» PASSAGE SHOWN
+===+
Exhibit 4.4

EX-4.4 3 dex44.htm THIRD SUPPLEMENTAL INDENTURE Third Supplemental Indenture
Exhibit 4.4
 
THIRD SUPPLEMENTAL INDENTURE dated as of March 15, 2002, between IOS Capital, LLC (formerly known as “Alco Capital Resources, Inc., “IKON Capital, Inc.” and “IOS Capital, Inc.”), a limited liability company duly organized and existing under the laws of the State of Delaware (the “Company”), having its principal office at 1738 Bass Road, Macon, Georgia, and JPMorgan Chase Bank (formerly known as “Chemical Bank” and “The Chase Manhattan Bank”), a banking corporation duly organized and existing under the laws of the State of New York, as Trustee (the “Trustee”).
 
WHEREAS the Company and the Trustee have heretofore executed and delivered an Indenture dated as of June 30, 1995, as supplemented by the First Supplemental Indenture dated as of June 4, 1997 and the Second Supplemental Indenture dated as of June 12, 2001 (collectively, the “Indenture”), providing for the issuance from time to time of its unsecured debentures, notes, or other evidences of indebtedness to be issued in one or more series and pursuant to which the Company issued its 9.750% Notes due 2004 (the “Notes”);
 
WHEREAS Section 902 of the Indenture provides that the Company and the Trustee may amend the Indenture with the consent of the Holders of at least 66  2/3% in aggregate principal amount of the Outstanding Securities (such term and each other capitalized term used in this Third Supplemental Indenture and not defined herein having the meanings assigned thereto in the Indenture) of each series affected by such amendment;
 
WHEREAS the Company desires to amend the Indenture, as set forth in Article I hereof;
 
WHEREAS the Holders of a least 66  2/3% in aggregate principal amount of the Notes outstanding have consented to the amendments effected by this Third Supplemental and Indenture; and
 
WHEREAS the Third Supplemental Indenture has been duly authorized by all necessary corporate action on the part of the Company.
 
NOW, THEREFORE, the Company and the Trustee agree as follows for the equal and ratable benefit of the Holders of the Notes:


 
ARTICLE I
Amendments
 
SECTION 1.01.    Amendment to Section 101.    The following definitions are added to Section 101 of the Indenture in appropriate alphabetical order:
 
“Moody’s” means Moody’s Investors Service, Inc. and its successors.
 
“1998 Facility” means all debt of IKON or any Consolidated Subsidiary under the facility established by the Amended and Restated Credit Agreement dated as of January 16, 1998, among IKON, certain Subsidiaries, the lenders party thereto, and First Union National Bank (formerly known as “CoreStates Bank, N.A.”), as Agent, and any facility or facilities (or successive facilities) refinancing or replacing such facility or any other facility constituting the 1998 Facility, in each case as amended from time to time; provided that the aggregate principal amount of the 1998 Facility shall not exceed $600.0 million.
 
“S&P” means Standard & Poor’s Rating Services, a division of McGraw-Hill, Inc., and its successors.
 
“Third Supplemental Indenture” means the Third Supplemental Indenture dated as of March 15, 2002 between the Company and the Trustee.
 
SECTION 1.02.    Amendment to Article Three.    Article Three of the Indenture is amended by the addition of a new Section 311 as follows:
 
Section 311. Additional Interest Solely for the Benefit of the Holders of the 9.750% Notes due 2004.
+===+
» ASSIGNMENT
The Third Supplemental Indenture adds several definitions to Section 101 of the Indenture. List the four defined terms in the order in which they are given under Section 1.01.

» INFORMATION PROVIDED
+===+
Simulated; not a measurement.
{"material": "amorphous SiO₂/largely crystalline HfO₂ with an oxide layer of 50% Lu and 50% Tl", "family": "dipole layers between amorphous silica and largely crystalline hafnia", "design": {"dopant": "Tl", "codopant": "Lu", "share": 50}, "added_cations_1e14_per_cm2": {"Lu": 3.63, "Tl": 3.63}, "method": "Learned potentials made this structure. NEP89 quenched the two films, and PET-MAD relaxed them, and then, with every mass set to 25 u, melted the middle of the stack at 5000 K, held it at 3200 K for 4.5 ps, cooled it to 1400 K in 9 ps and then to 100 K, and relaxed it. r²SCAN at 500 eV (PAW, Γ point, dipole correction) then relaxed it for up to 12 steps, towards 0.12 eV/Å. Atoms tagged 0 stayed where the potentials put them, and those tagged 2 moved as one body. The undoped stacks' and crystalline oxides' values were calculated beforehand in the DFT code, with the same PAW files. A threshold shift is the vacuum step of a blank, which is the same stack with a layer of HfO₂, less this stack's.", "check_against_measurements": "This method missed its check: for six elements, differences between mean shifts were 0.32 V off, where 0.25 was allowed and predicting no change gives 0.44. That supports a large change's direction, and not its size. The other quantities are unchecked. No measured shift was compared for Lu. No measured shift was compared for Tl.", "limits": "There is no silicon channel, gate metal or fixed charge, and the layer was put at the interface by hand. The potentials have no explicit long-range electrostatics. PET-MAD's energies favour large dipoles more than r²SCAN's do, so it probably exaggerates differences between layers. The slab's free faces can set its gap. The melt's height is fixed by an assumed volume for each oxide, which the added thickness mostly repeats.", "note": "This is one small glass. Its step scatters from glass to glass by 0.6 to 1.2 V, depending on the layer, so only the mean of many is a prediction. A state's shares are as the DFT code divides it among the atoms, and another division would give other shares.", "zero_of_the_shifts": "The blank only adds HfO₂ to HfO₂, which should shift nothing, yet its vacuum step lies 0.26 ± 0.05 V from that of the stack with no layer, for an unknown cause. So the zero of these shifts is unsure by about that much, and those from the blank were mostly more negative than the measured ones.", "threshold_shift_of_all_cells_V": {"mean": -0.734, "standard_error": 0.084, "cells": 125, "mean_from_the_stack_with_no_layer": -0.454}, "r2SCAN": {"vacuum_step_hafnia_less_silica_eV": 0.775, "slab_gap_eV": 2.659, "highest_filled_state_shares": {"Si": 0.0, "O": 0.94, "Hf": 0.05, "Lu": 0.0, "Tl": 0.0}, "lowest_empty_state_shares": {"Si": 0.03, "O": 0.31, "Hf": 0.01, "Lu": 0.01, "Tl": 0.65}, "threshold_shift_V": -2.641, "largest_force_left_eV_per_angstrom": 0.123, "dopants": {"Lu": {"effective_coordination_number": 5.26, "oxygen_bond_angstrom": 2.206, "share_of_its_oxygens_on_Si": 0.68, "share_of_its_oxygens_on_Hf": 0.53}, "Tl": {"effective_coordination_number": 2.54, "oxygen_bond_angstrom": 2.564, "share_of_its_oxygens_on_Si": 0.82, "share_of_its_oxygens_on_Hf": 0.45}}, "Si_O_Si_bridges": 40, "oxygens_on_one_Si": 17, "O_O_bonds": 0}, "structure_from_the_learned_potentials": {"cell_angstrom": [10.5, 10.5, 29.0], "elements": "Si O O O O Si O Si O O O O O O O O Si O O O O Si Si O Si Si Si Si O O O O O O O O O Si O O O Si Si O O O Si O Si Si Si Si O O Si O O O O O O O Si Si O O Si Si O Si O O O O O O O Hf O O O O O O Hf Hf Hf Hf Hf Hf Hf O O Hf Hf Hf Hf Hf Hf Hf Hf Hf Hf O O O O O Hf O O O Hf O O Hf O O O O O O O O O O O O O Hf O O Hf O O O O O Hf O O O O O Lu O O Tl O Tl Tl O O O O Lu Tl Lu O Lu", "tags": "0000011001100101111111111000100010000001101111100111010010010100111111102211121211121211122221211111122122122111212211122212221222112222111221121111111111111111", "positions_angstrom": [[9.438, 1.567, 7.315], [3.667, 6.087, 7.475], [10.252, 8.343, 5.695], [7.912, 2.169, 7.468], [0.241, 3.894, 8.596], [9.786, 8.625, 11.588], [5.522, 5.019, 14.463], [0.986, 3.529, 7.223], [6.335, 0.138, 7.23], [1.6, 6.194, 12.229], [7.799, 2.453, 11.355], [3.45, 8.221, 8.998], [4.907, 9.695, 5.338], [0.822, 1.84, 11.067], [9.073, 8.654, 8.194], [9.707, 7.102, 12.369], [0.048, 5.764, 12.278], [5.934, 4.27, 10.673], [10.148, 4.773, 10.942], [9.306, 3.05, 20.061], [2.642, 4.564, 13.965], [2.959, 5.898, 13.071], [6.586, 6.217, 13.924], [8.009, 5.607, 14.214], [9.619, 4.722, 9.409], [6.342, 1.71, 7.585], [2.511, 9.424, 8.408], [1.383, 8.343, 5.898], [3.452, 7.071, 14.045], [2.467, 2.821, 7.345], [5.47, 8.047, 7.278], [5.261, 2.635, 6.769], [6.281, 6.444, 12.272], [9.355, 0.16, 6.534], [1.267, 4.969, 6.549], [10.402, 2.577, 6.459], [9.43, 6.233, 8.935], [3.481, 10.419, 5.75], [10.253, 1.352, 8.709], [1.802, 10.368, 9.515], [5.29, 6.589, 9.632], [2.72, 5.62, 6.228], [5.685, 4.041, 15.808], [8.176, 4.012, 9.325], [6.162, 2.107, 9.194], [6.851, 2.012, 18.339], [1.79, 4.456, 15.372], [7.583, 8.795, 5.949], [6.082, 9.27, 6.414], [7.033, 3.18, 10.151], [7.541, 2.042, 16.895], [9.451, 7.742, 9.437], [2.229, 6.995, 5.464], [9.852, 10.219, 10.777], [9.071, 9.065, 6.606], [2.196, 9.582, 5.179], [0.939, 10.112, 14.996], [1.453, 8.596, 7.504], [3.56, 4.339, 5.562], [8.381, 8.199, 10.626], [3.37, 10.364, 7.39], [0.288, 8.016, 10.314], [4.518, 7.212, 8.287], [3.714, 2.834, 6.248], [6.697, 0.762, 16.207], [10.286, 4.542, 13.29], [10.056, 9.256, 14.617], [5.39, 5.749, 11.089], [7.228, 3.364, 15.926], [0.423, 0.648, 10.032], [0.678, 5.6, 15.615], [3.457, 1.497, 5.319], [0.297, 9.738, 21.794], [3.802, 1.964, 22.002], [0.956, 3.063, 15.319], [0.141, 6.715, 18.988], [3.543, 0.119, 15.946], [7.3, 0.492, 23.383], [3.512, 5.79, 19.136], [7.296, 9.737, 21.796], [1.083, 1.226, 17.327], [0.431, 8.934, 17.642], [0.845, 3.843, 18.514], [5.548, 6.898, 23.814], [9.6, 4.957, 19.239], [3.8, 0.49, 23.382], [2.2, 9.919, 17.346], [7.404, 0.604, 19.827], [10.473, 1.345, 15.65], [2.048, 8.329, 22.279], [9.049, 3.082, 22.298], [9.047, 4.456, 23.768], [2.05, 1.642, 23.818], [10.247, 6.962, 16.984], [5.549, 8.328, 22.278], [0.226, 8.965, 19.648], [3.839, 7.707, 19.126], [3.592, 0.959, 20.048], [7.244, 7.588, 19.174], [4.796, 1.179, 17.017], [2.819, 4.084, 18.53], [7.298, 5.748, 23.393], [3.798, 5.749, 23.392], [9.136, 2.069, 16.976], [9.048, 6.897, 23.814], [5.547, 9.703, 23.745], [5.406, 5.014, 17.015], [2.046, 4.456, 23.767], [5.55, 3.08, 22.299], [10.04, 7.786, 15.141], [8.395, 7.68, 17.396], [5.525, 1.101, 20.388], [0.298, 5.748, 23.392], [7.85, 5.785, 19.498], [3.797, 4.488, 21.813], [0.3, 0.492, 23.382], [2.184, 2.58, 20.193], [7.104, 9.741, 18.519], [2.965, 7.972, 17.238], [0.298, 4.49, 21.812], [5.548, 4.456, 23.767], [7.299, 4.49, 21.812], [2.136, 8.26, 20.127], [0.299, 1.967, 22.003], [9.052, 9.701, 23.746], [2.047, 6.898, 23.812], [5.52, 8.076, 20.194], [3.799, 7.212, 21.997], [0.298, 7.211, 21.995], [9.049, 8.327, 22.279], [1.653, 0.143, 19.451], [9.504, 0.396, 19.582], [2.051, 3.08, 22.298], [9.05, 1.64, 23.82], [7.298, 7.211, 21.996], [7.301, 1.966, 22.004], [3.973, 10.19, 18.458], [4.785, 2.702, 15.732], [0.378, 1.88, 19.251], [5.552, 1.641, 23.821], [2.05, 9.703, 23.747], [3.913, 2.333, 18.417], [8.886, 8.364, 20.197], [3.794, 9.737, 21.794], [4.436, 6.692, 16.121], [9.284, 5.135, 17.274], [8.932, 10.171, 15.38], [7.222, 0.825, 13.628], [5.613, 7.732, 17.637], [3.218, 9.603, 13.64], [3.143, 2.786, 10.886], [3.942, 5.5, 11.784], [6.23, 7.543, 14.836], [9.268, 2.174, 14.133], [9.795, 9.449, 13.018], [7.138, 8.953, 16.409], [6.461, 9.614, 10.576], [9.28, 4.34, 15.248], [2.84, 4.647, 16.588], [9.737, 2.788, 12.184]]}, "structure_after_r2SCAN": {"cell_angstrom": [10.5, 10.5, 29.0], "elements": "Si O O O O Si O Si O O O O O O O O Si O O O O Si Si O Si Si Si Si O O O O O O O O O Si O O O Si Si O O O Si O Si Si Si Si O O Si O O O O O O O Si Si O O Si Si O Si O O O O O O O Hf O O O O O O Hf Hf Hf Hf Hf Hf Hf O O Hf Hf Hf Hf Hf Hf Hf Hf Hf Hf O O O O O Hf O O O Hf O O Hf O O O O O O O O O O O O O Hf O O Hf O O O O O Hf O O O O O Lu O O Tl O Tl Tl O O O O Lu Tl Lu O Lu", "tags": "0000011001100101111111111000100010000001101111100111010010010100111111102211121211121211122221211111122122122111212211122212221222112222111221121111111111111111", "positions_angstrom": [[9.438, 1.567, 7.315], [3.667, 6.087, 7.475], [10.252, 8.343, 5.695], [7.912, 2.169, 7.468], [0.241, 3.894, 8.596], [9.912, 8.582, 11.546], [5.543, 4.64, 14.205], [0.986, 3.529, 7.223], [6.335, 0.138, 7.23], [1.523, 6.158, 12.232], [7.798, 2.41, 11.303], [3.45, 8.221, 8.998], [4.907, 9.695, 5.338], [0.927, 1.852, 11.041], [9.073, 8.654, 8.194], [9.615, 7.016, 12.262], [-0.022, 5.686, 12.267], [5.854, 4.17, 10.596], [10.099, 4.717, 10.92], [9.292, 2.711, 19.873], [2.647, 4.36, 13.771], [2.909, 5.779, 12.969], [6.567, 5.926, 13.804], [8.01, 5.376, 14.127], [9.594, 4.708, 9.389], [6.342, 1.71, 7.585], [2.511, 9.424, 8.408], [1.383, 8.343, 5.898], [3.443, 6.854, 14.016], [2.467, 2.821, 7.345], [5.47, 8.047, 7.278], [5.261, 2.635, 6.769], [6.279, 6.276, 12.184], [9.355, 0.16, 6.534], [1.267, 4.969, 6.549], [10.402, 2.577, 6.459], [9.43, 6.233, 8.935], [3.481, 10.419, 5.75], [10.253, 1.352, 8.709], [1.818, 10.357, 9.51], [5.295, 6.551, 9.593], [2.72, 5.62, 6.228], [5.71, 3.676, 15.569], [8.136, 4.02, 9.293], [6.169, 2.043, 9.184], [6.853, 1.652, 18.057], [1.854, 4.094, 15.216], [7.583, 8.795, 5.949], [6.082, 9.27, 6.414], [7.018, 3.14, 10.119], [7.591, 1.695, 16.636], [9.464, 7.739, 9.426], [2.229, 6.995, 5.464], [9.917, 10.242, 10.824], [9.071, 9.065, 6.606], [2.196, 9.582, 5.179], [1.172, 9.776, 15.084], [1.453, 8.596, 7.504], [3.56, 4.339, 5.562], [8.442, 8.269, 10.615], [3.37, 10.364, 7.39], [0.338, 8.002, 10.251], [4.518, 7.212, 8.287], [3.714, 2.834, 6.248], [6.802, 0.407, 15.919], [10.286, 4.418, 13.243], [10.344, 8.911, 14.554], [5.344, 5.651, 11.009], [7.254, 3.006, 15.665], [0.477, 0.667, 10.034], [0.708, 5.147, 15.595], [3.457, 1.497, 5.319], [0.297, 9.393, 21.598], [3.801, 1.619, 21.806], [1.183, 2.637, 14.993], [0.152, 6.375, 18.838], [3.714, -0.278, 15.796], [7.3, 0.147, 23.187], [3.561, 5.469, 18.868], [7.296, 9.393, 21.6], [1.113, 0.954, 17.183], [0.444, 8.614, 17.483], [0.844, 3.53, 18.335], [5.548, 6.554, 23.618], [9.589, 4.621, 19.091], [3.799, 0.145, 23.185], [2.224, 9.587, 17.14], [7.406, 0.259, 19.645], [10.581, 1.042, 15.491], [2.048, 7.984, 22.082], [9.048, 2.737, 22.102], [9.046, 4.111, 23.572], [2.049, 1.297, 23.622], [10.284, 6.629, 16.863], [5.548, 7.984, 22.082], [0.234, 8.658, 19.475], [3.841, 7.402, 18.978], [3.592, 0.633, 19.866], [7.259, 7.24, 18.996], [4.894, 0.834, 16.893], [2.821, 3.739, 18.374], [7.297, 5.403, 23.197], [3.797, 5.404, 23.196], [9.186, 1.795, 16.736], [9.047, 6.552, 23.618], [5.546, 9.358, 23.549], [5.514, 4.666, 16.774], [2.046, 4.111, 23.571], [5.549, 2.736, 22.103], [10.339, 7.41, 14.968], [8.426, 7.37, 17.195], [5.537, 0.83, 20.158], [0.298, 5.403, 23.195], [7.84, 5.445, 19.336], [3.796, 4.144, 21.617], [0.299, 0.147, 23.186], [2.203, 2.271, 19.998], [7.063, 9.436, 18.308], [2.949, 7.646, 17.096], [0.297, 4.145, 21.616], [5.548, 4.112, 23.571], [7.298, 4.145, 21.616], [2.134, 7.924, 19.942], [0.298, 1.622, 21.807], [9.051, 9.356, 23.55], [2.047, 6.553, 23.616], [5.542, 7.736, 20.01], [3.798, 6.867, 21.801], [0.297, 6.866, 21.799], [9.048, 7.982, 22.083], [1.652, -0.176, 19.28], [9.494, 0.082, 19.364], [2.05, 2.736, 22.102], [9.049, 1.296, 23.624], [7.298, 6.866, 21.8], [7.3, 1.621, 21.808], [3.985, 9.846, 18.308], [4.826, 2.322, 15.519], [0.383, 1.559, 19.094], [5.551, 1.296, 23.625], [2.049, 9.358, 23.551], [3.916, 1.996, 18.208], [8.879, 8.052, 19.991], [3.793, 9.392, 21.598], [4.427, 6.338, 16.047], [9.255, 4.826, 17.138], [9.118, 9.8, 15.171], [7.513, 0.414, 13.454], [5.631, 7.4, 17.472], [3.355, 9.305, 13.545], [3.368, 2.443, 12.166], [3.873, 5.446, 11.666], [6.168, 7.219, 14.727], [9.333, 1.91, 13.991], [10.391, 9.248, 12.956], [7.115, 8.61, 16.247], [6.446, 9.615, 10.493], [9.242, 4.044, 15.145], [2.936, 4.253, 16.402], [9.769, 2.686, 12.088]]}, "run_times": ["melt and quench of 2 cells with the learned potential PET-MAD, 64 runs (160 atoms): 1,968 to 5,215 s each on 4 vCPUs (AMD EPYC, Intel Xeon).", "r²SCAN relaxation, 125 runs (160 atoms): 128 to 1,288 s each on 16 vCPUs (AMD EPYC, Intel Xeon).", "HSE06 single point, 4 runs (160 atoms): 514 to 918 s each on 16 vCPUs (AMD EPYC, Intel Xeon)."]}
+===+
» TASK SOLUTION
- Moody’s
- 1998 Facility
- S&P
- Third Supplemental Indenture